Letters and Blogs

Updated: 2007-06-12 07:09

Closing the gap

Comment on "Chongqing, Chengdu to pilot reform" (China Daily, June 11)

China is a large nation with many different people in different locations and with different backgrounds.

China should test out multiple methods and see which method works to create communities where everyone has at least a minimum standard of living that is not too low.

Kuan

On China Daily website

A different angle

Comment on "Noble thoughts of an Economics Nobel laureate" (China Daily, June 11)

Michael Spence is only one of the many economists who look at China's economic growth from a different angle.
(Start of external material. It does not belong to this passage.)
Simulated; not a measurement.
{"material": "Hf₂Au on InGaP₂(110)", "family": "metallic compounds on III–V and II–VI semiconductors", "design": {"semiconductor": "InGaP2", "face": "(110)", "contact": "Hf2Au"}, "name": "Hf₂Au on InGaP₂(110)", "semiconductor": "InGaP2", "semiconductor_face": "(110)", "contact": "Hf2Au", "contact_structure": "relaxed from COD 1510176", "contact_space_group": "I4/mmm", "spin": "none, so any magnetic order is left out", "terminating_element": null, "segregated_element": null, "method": "Periodic cells of alternating semiconductor and contact, each with two interfaces and its own orientation of the contact, which takes the strain. The learned potential PET-MAD chose each cell's endings and arrangement. Our DFT code then relaxed all but the semiconductor's middle in r²SCAN (PAW, 480 eV). A barrier joins r²SCAN's Fermi level to the bulk's HSE06 band edges through the electrostatic potential in that middle, with spin–orbit coupling in the valence edge. It and the interface energy are means of the cell's two interfaces. The interface energy is against the bulk semiconductor and the strained contact, whose strain energy is the learned potential's, at the chemical potentials given, and against the pure element for any added atoms. A relaxation has settled once its forces are under 0.12 eV/Å and the next step promises under 0.03 eV, or once they are under 0.35 eV/Å and two steps have gained under 0.03 eV.", "check_against_measurements": {"summary": "This method failed its comparison with measurements on such contacts. Against 47 published barriers of cleanly laid contacts on III–V crystals, nearly all pure metals and two on an antimony-covered face, it was 0.30 eV off (root mean square), and 0.19 eV too low on average. The difference between two contacts on one crystal was 0.22 eV off, which is worse than the 0.17 eV of predicting none, though the difference between two semiconductors under one metal did beat that. These compounds, the ordered alloys and interface energies are unchecked. So these values are this method's, and aren't known to be a real contact's.", "properties": {}}, "notes": ["every interface is clean and at 0 K; the search lets the outer 3 to 4 Å of each crystal mix, which for a reactive metal can take up most or all of the contact, as that may be only 11 Å thick", "the search is short and can miss the lowest arrangement, and the barriers have no image lowering or band bending", "the k-mesh is shifted to leave out the zone's centre, so states at a band's very edge aren't sampled; a negative barrier means that the Fermi level lies in the band, and its size is rough", "VASP supplied the band edges' small steps from the k-mesh to the true extrema, and the spin–orbit shift", "InGaP₂ is an ordered crystal, which stands for the alloy with equal parts"], "caution": "Some of these results are doubtful; see the notes after them.", "electron_barrier_eV": 0.82, "hole_barrier_eV": 0.92, "hse06_band_gap_eV": 1.73, "interface_energy_J_per_m2": -0.09, "values_are": "means over the cells", "cells_without_a_result": 0, "barrier_standard_error_eV": 0.1, "barrier_standard_error_is": "from the difference between a cell's two interfaces", "chemical_potentials_against_the_elements_eV": {"In": -0.56, "Ga": -0.56, "P": -0.28, "Hf": -0.35, "Au": -0.69}, "cells": [{"contact_face": "(101)", "contact_strains_percent": [-0.8, -5.7], "area_angstrom2": 91.5, "formula": "Au20Ga30Hf52In28P62", "electron_barrier_eV": 0.86, "hole_barrier_eV": 0.87, "interface_energy_J_per_m2": -0.35, "rough_electron_barriers_at_the_semiconductors_upper_and_lower_faces_from_the_field_in_its_middle_eV": [0.99, 0.74], "k_mesh": [4, 4, 1], "largest_force_eV_per_angstrom": 0.075, "relaxation_settled": true, "thickest_mixed_layer_angstrom": 4.0, "contact_atoms": 72, "contact_atoms_over_3.6_angstrom_from_the_semiconductors": 33, "structure_from_the_learned_potential": {"lattice_angstrom": [[8.004, 5.714, 0.0], [-8.004, 5.714, 0.0], [0.979, 1.446, 45.101]], "species": ["Hf", "Hf", "Hf", "Hf", "Hf", "Au", "Au", "Au", "Au", "Au", "Hf", "P", "Hf", "Hf", "Hf", "P", "P", "Hf", "Hf", "P", "Hf", "Ga", "Hf", "Hf", "P", "P", "Ga", "P", "In", "Hf", "In", "In", "P", "In", "P", "P", "P", "P", "P", "Ga", "P", "Ga", "Ga", "Ga", "In", "In", "In", "In", "P", "P", "P", "P", "Ga", "P", "Ga", "P", "Ga", "P", "Ga", "P", "P", "In", "P", "In", "P", "In", "P", "In", "Ga", "P", "Ga", "P", "Ga", "P", "Ga", "P", "P", "In", "P", "In", "P", "In", "P", "In", "Ga", "P", "Ga", "P", "Ga", "P", "Ga", "P", "P", "In", "P", "In", "P", "In", "P", "In", "Ga", "P", "Ga", "P", "Ga", "P", "Ga", "P", "P", "P", "P", "P", "In", "In", "In", "In", "Ga", "Ga", "Ga", "Ga", "P", "P", "P", "P", "In", "Ga", "In", "P", "In", "In", "Ga", "Hf", "P", "Hf", "P", "Hf", "Hf", "P", "Ga", "P", "Hf", "P", "Hf", "Ga", "Hf", "Hf", "Hf", "P", "Hf", "Au", "Hf", "P", "Hf", "Au", "Au", "Au", "Au", "Hf", "Hf", "Hf", "Hf", "Hf", "Hf", "Hf", "Hf", "Hf", "Hf", "Au", "Au", "Au", "Au", "Au", "Hf", "Hf", "Hf", "Hf", "Hf", "Hf", "Hf", "Hf", "Hf", "Hf", "Au", "Au", "Au", "Au", "Au", "Hf", "Hf", "Hf", "Hf", "Hf"], "cartesian_positions_angstrom": [[-0.864, 2.255, -18.73], [2.295, 2.292, -18.502], [-2.492, 7.948, -18.459], [0.9, 7.862, -18.37], [4.061, 7.819, -18.141], [3.91, 4.615, -17.609], [0.664, 4.634, -17.597], [-2.543, 4.623, -17.463], [-0.608, 10.012, -17.42], [2.159, 9.551, -16.451], [0.647, 0.935, -16.354], [-1.677, 2.392, -16.339], [-0.873, 6.683, -16.205], [-4.158, 6.748, -16.052], [2.235, 6.319, -15.947], [-2.343, 8.755, -15.801], [2.007, 3.164, -15.85], [5.627, 5.79, -15.667], [-3.71, 3.003, -14.875], [-2.415, 5.223, -14.81], [-0.246, 3.746, -14.587], [-5.93, 5.278, -14.234], [-0.273, 9.374, -14.232], [3.876, 3.727, -14.098], [-0.327, 0.784, -14.01], [3.813, 6.341, -13.923], [0.224, 6.552, -13.666], [-4.449, 6.922, -13.41], [2.06, 8.415, -12.477], [5.853, 5.852, -12.356], [-2.075, 7.85, -12.222], [1.853, 2.791, -12.009], [-0.136, 4.572, -12.104], [-2.882, 3.691, -11.943], [-0.321, 9.84, -11.671], [4.126, 4.077, -11.516], [2.013, 7.118, -10.163], [5.968, 7.176, -10.148], [-5.943, 6.896, -10.065], [-3.889, 5.456, -10.061], [-1.996, 6.888, -9.914], [0.053, 5.732, -9.972], [0.006, 11.432, -9.954], [3.954, 5.774, -9.869], [2.048, 2.776, -8.06], [1.973, 8.558, -8.039], [-2.002, 8.578, -8.032], [-1.99, 2.897, -7.978], [0.074, 4.37, -8.029], [-0.02, 10.133, -7.977], [3.997, 4.41, -7.958], [-4.029, 4.374, -7.958], [-4.002, 5.714, -6.003], [2.001, 7.021, -6.003], [8.004, 5.714, -6.003], [-2.001, 7.021, -6.003], [0.0, 5.714, -6.003], [6.003, 7.021, -6.003], [4.002, 5.714, -6.003], [-6.003, 7.021, -6.003], [-4.002, 4.406, -4.002], [2.001, 8.57, -4.002], [0.0, 10.119, -4.002], [-2.001, 8.57, -4.002], [0.0, 4.406, -4.002], [-2.001, 2.857, -4.002], 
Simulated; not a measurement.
{"formula": "Cs2LaPuSe4", "space_group": "P2/m", "property": "electric field gradients and quadrupole couplings", "method": {"name": "r²SCAN+rVV10", "program": "dft", "known_error": "In our tests on 74 crystals, none a known magnet or with a U, 83 quadrupole couplings lay typically 10% from the measured ones, but small ones can be far off, and in four salts with nearly degenerate d orbitals Fe's Mössbauer splittings were mostly 1.6 to 3 times too large."}, "notes": ["The gradients are for atoms at rest. Vzz is the tensor's principal value of largest size. A coupling is the size of eQVzz/h, for the isotope's tabulated quadrupole moment Q (Stone, IAEA, INDC(NDS)-0833, 2021). A site's number counts its element's sites in the structure's order.", "Spin–orbit coupling is left out, which can move the gradients at and beside Pu. In our tests it moved some heavy elements' by next to nothing, and Bi's in Bi₂Se₃ by over half.", "The gradients are those of the magnetic state, whose order, uneven filling of the orbitals or slight distortion can give a site a gradient or an asymmetry that the structure's symmetry forbids. Where it makes a site's atoms differ, the largest is given. An NQR line leaves out the hyperfine field of that order, which would split it.", "The remaining notes are on the crystal's structure and ground state.", "A partly filled 5f shell has several states in r²SCAN, and a calculation can end in one that is up to 0.1 eV per atom above the lowest, with another gap and another ranking of the magnetic orders.", "r²SCAN puts the filled 5f levels of plutonium too high and the empty ones too low, so the real gap may be much wider than r²SCAN's.", "With spin–orbit coupling a gap in r²SCAN+rVV10 is usually too narrow, so it needn't be nearer the real one than the gap without.", "r²SCAN+rVV10 can choose the wrong magnetic order, or give one to a crystal that really has none."], "caution": "Some of these results are doubtful; see the notes after them.", "values": {"sites": {"Cs1": {"Vzz_1e21_V_per_m2": -11.8, "asymmetry": 0.07, "isotope": "133Cs", "quadrupole_coupling_size_MHz": 0.979, "highest_NQR_line_MHz": 0.21}, "Cs2": {"Vzz_1e21_V_per_m2": -12.8, "asymmetry": 0.09, "isotope": "133Cs", "quadrupole_coupling_size_MHz": 1.06, "highest_NQR_line_MHz": 0.228}, "La": {"Vzz_1e21_V_per_m2": 5.11, "asymmetry": 0.16, "Vzz_axis": "at 55° to its shortest bond (to Se)", "isotope": "139La", "quadrupole_coupling_size_MHz": 25.5, "highest_NQR_line_MHz": 5.44}, "Pu": {"Vzz_1e21_V_per_m2": null}, "Se1": {"Vzz_1e21_V_per_m2": 2.28, "asymmetry": 0.42}, "Se2": {"Vzz_1e21_V_per_m2": 1.52, "asymmetry": 0.93}}}, "structure": {"cell": {"a": 7.591, "b": 4.413, "c": 8.681, "beta": 107.05}, "sites": [["Cs", "1a", 0, 0, 0], ["Cs", "1e", 0.5, 0.5, 0], ["La", "1f", 0, 0.5, 0.5], ["Pu", "1g", 0.5, 0, 0.5], ["Se", "2m", 0.2366, 0, 0.6923], ["Se", "2n", 0.2772, 0.5, 0.3112]], "relaxed_in": "r²SCAN+rVV10", "starting_structure": "a calculated one from the Alexandria database"}, "ground_state": {"method": "r²SCAN+rVV10", "program": "dft", "energy_above_hull_meV_per_atom": 4, "magnetic_order": "ferromagnetic", "kind_of_order_is_decided_in_this_method": false}, "notes_on_the_results": {"notes": ["In 10²¹ V/m², Vzz comes out as +13.9 (asymmetry 0.05) at Pu. That isn't given as a value, since the f shell may be partly filled, and this calculation can't be relied on for which of its orbitals are filled.", "Where the asymmetry is near 1, Vzz's sign and axis say little.", "The remaining notes are on the crystal's structure and ground state.", "The ground state's moments on plutonium are the spins alone, without the orbital moments that spin–orbit coupling brings. The real moments on plutonium, and their order, may be quite different, or they may vanish.", "The magnetic order is undecided, since the lowest states are too close to rank with confidence.", "The gap depends on the order: in r²SCAN+rVV10 and on the same k-points, another state, with opposed spins and no net moment, has a gap that is 0.06 eV wider."]}, "run_times": {"this_property": ["r²SCAN+rVV10 single point with electric field gradients (8 atoms, 144 k-points, spin-polarised): 69 s on 16 vCPUs (Intel Xeon)."]}}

Opinions naturally differ depending on how you look at China's economic development with regard to China's political, social and environmental conditions.
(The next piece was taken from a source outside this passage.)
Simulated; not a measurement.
{"formula": "Ca3GeBr2", "space_group": "Immm", "property": "refractive index and optical absorption", "method": {"name": "r²SCAN+rVV10 by independent particles, moved to HSE06's gap, without excitons, local fields, phonons or spin–orbit coupling", "program": "dft", "known_error": "In our tests on 54 crystals with direct gaps over 1.2 eV, it missed the refractive index measured below the gap by 3% on average, while Abbe numbers were about a quarter too high, and absorption near the edge was often only half the measured."}, "notes": ["Coordinates of k are in the reciprocal axes of the conventional cell."], "caution": "Some of these results are doubtful; see the notes after them.", "structure": {"cell": {"a": 4.353, "b": 5.88, "c": 13.346}, "sites": [["Ca", "2a", 0, 0, 0], ["Ca", "4i", 0, 0, 0.3592], ["Ge", "2d", 0.5, 0, 0.5], ["Br", "4j", 0.5, 0, 0.181]], "relaxed_in": "r²SCAN+rVV10", "starting_structure": "a calculated one, made by putting other elements into a structure from the Materials Project or the Crystallography Open Database and relaxing it with the learned potential PET-OMat"}, "values": {"refractive_index_at_long_wavelengths": 2.8, "electronic_permittivity": 7.82, "refractive_index_at_589_nm": 3.05, "refractive_index_at_589_nm_by_polarisation": {"along a": 2.65, "along b": 3.3, "along c": 3.26}, "birefringence_at_long_wavelengths": 0.336, "birefringence_at_589_nm": 0.647, "abbe_number": null, "onset_of_direct_absorption_at_1_per_μm_eV": 0.79, "onset_above_band_gap_eV": 0.19, "onset_of_direct_absorption_at_10_per_μm_eV": 1.68, "direct_absorption_at_589_nm_per_μm": 16, "efficiency_of_an_ideal_solar_cell_0.5_μm_thick_by_direct_absorption_percent": 16.6}, "ground_state": {"method": "r²SCAN+rVV10", "program": "dft", "energy_above_hull_meV_per_atom": 18, "magnetic_order": "none"}, "notes_on_the_results": {"notes": ["Every transition is moved up by 0.32 eV, which makes the least direct gap 0.77 eV, as in HSE06. The band gap in HSE06 is 0.61 eV, and without phonons nothing is absorbed between the two.", "The transition across r²SCAN+rVV10's least direct gap, at the zone-boundary point k = (0, 0, 1), is weak: its Kane energy 2|p|²/m is 0.54 eV, as a mean over polarisations (1.6 along a, 0.00 along b and 0.00 along c). The first transition at that point whose mean Kane energy is 1 eV or more lies 2.33 eV higher.", "Some polarisation reaches 1 per μm at 0.77 eV, and at 1.45 eV all of them do, a spread of 0.68 eV. By axis, it is first reached at 0.77 eV along a, 1.26 eV along b and 1.45 eV along c.", "Up to 8 eV, the mean ε₂, smoothed by 0.1 eV, has peaks of 8.1 at 2.8 eV and 4.5 at 5.4 eV.", "Light of 589 nm lies above the direct gap, so the index there is the real part of a complex one, which we haven't tested and which can change fast with the wavelength. The mean index rises by 0.0336 from 656 to 486 nm, for an Abbe number of 61.0, which doesn't count, since the crystal absorbs at or near those wavelengths.", "Sunlight (AM1.5G) offers 62.0 mA/cm² above the band gap of 0.61 eV, of which a film 500 nm thick on a mirror, with no reflection at its front, absorbs 54.1 by direct transitions. With only the radiative loss of a perfect absorber with that gap, a film's efficiency would be 16.6%.", "Where absorption is strong near so narrow a direct gap, a small error in that gap changes the index greatly, even at long wavelengths. So the index, the permittivity and any birefringence may be far off.", "The onsets share the error of HSE06's gap. In our tests on 27 semiconductors to which it gave under 1 eV, HSE06 missed the measured gap by 0.2 eV on average.", "The remaining notes are on the crystal's structure and ground state.", "In r²SCAN+rVV10, a gap as narrow as this crystal's is often half the real one, or less."]}, "run_times": {"this_property": ["HSE06 single point with band energies, 2 runs (6 atoms, 135 k-points, bands at 4 k-points): 21 to 31 s each on 16 vCPUs (Intel Xeon).", "r²SCAN+rVV10 single point with independent-particle optics (6 atoms, 200 k-points, 100-point k-mesh for the optics, 75 bands, k·p interpolation between the k-points): 33 s on 4 vCPUs (Intel Xeon).", "r²SCAN+rVV10 single point with independent-particle optics (6 atoms, 200 k-points, 1 k-point for the optics, 24 empty bands): 18 s on 4 vCPUs (Intel Xeon).", "Together these used 17 vCPU-minutes."]}}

The global economy is very fluid, changing all the time. Conditions that favor China's present economic growth may not be there as world conditions change.

Ah Q

On China Daily website

Inflation realities

Comment on "Inflationary pressure picks up in May" (China Daily, June 11)

I don't know what inflation is, but I do know the soaring price of food has badly influenced the life of every ordinary person in China. However, these trash economists in China say that the increase is so low that it doesn't heavily influence the life of the people.

I strongly suggest that the so-called economists make a necessary and accurate investigation before they speak.

Furthermore, I hope that these trash economists will respect the fact of soaring prices and provide accurate advice to our government. Only by doing that can they be real economists.

A Chinese Man

On China Daily website

Pork price lessons

Comment on "Runaway inflation not likely from pork rise" (China Daily, June 4)

After a series of controls, such as increasing the supply of pork, pork prices are no longer rising but our thinking must not stop.

Long before the increase in the price of pork, information indicated that the pork supply would be reduced despite sustained growth in the demand for pork.

If the government had attached importance to this information and taken timely measures, actively guiding and supporting farmers to expand the scale of pig farming, the increase in the price of pork might have been avoided.

For pork market supply and demand, farmers can only obtain vague information from informal channels, so they are not able to accurately adjust pork production in a timely fashion.

The recent increase in the price of pork offers much food for thought. The ability of government departments to grasp information and forecast the market and strengthen guidance to farmers still needs much improvement.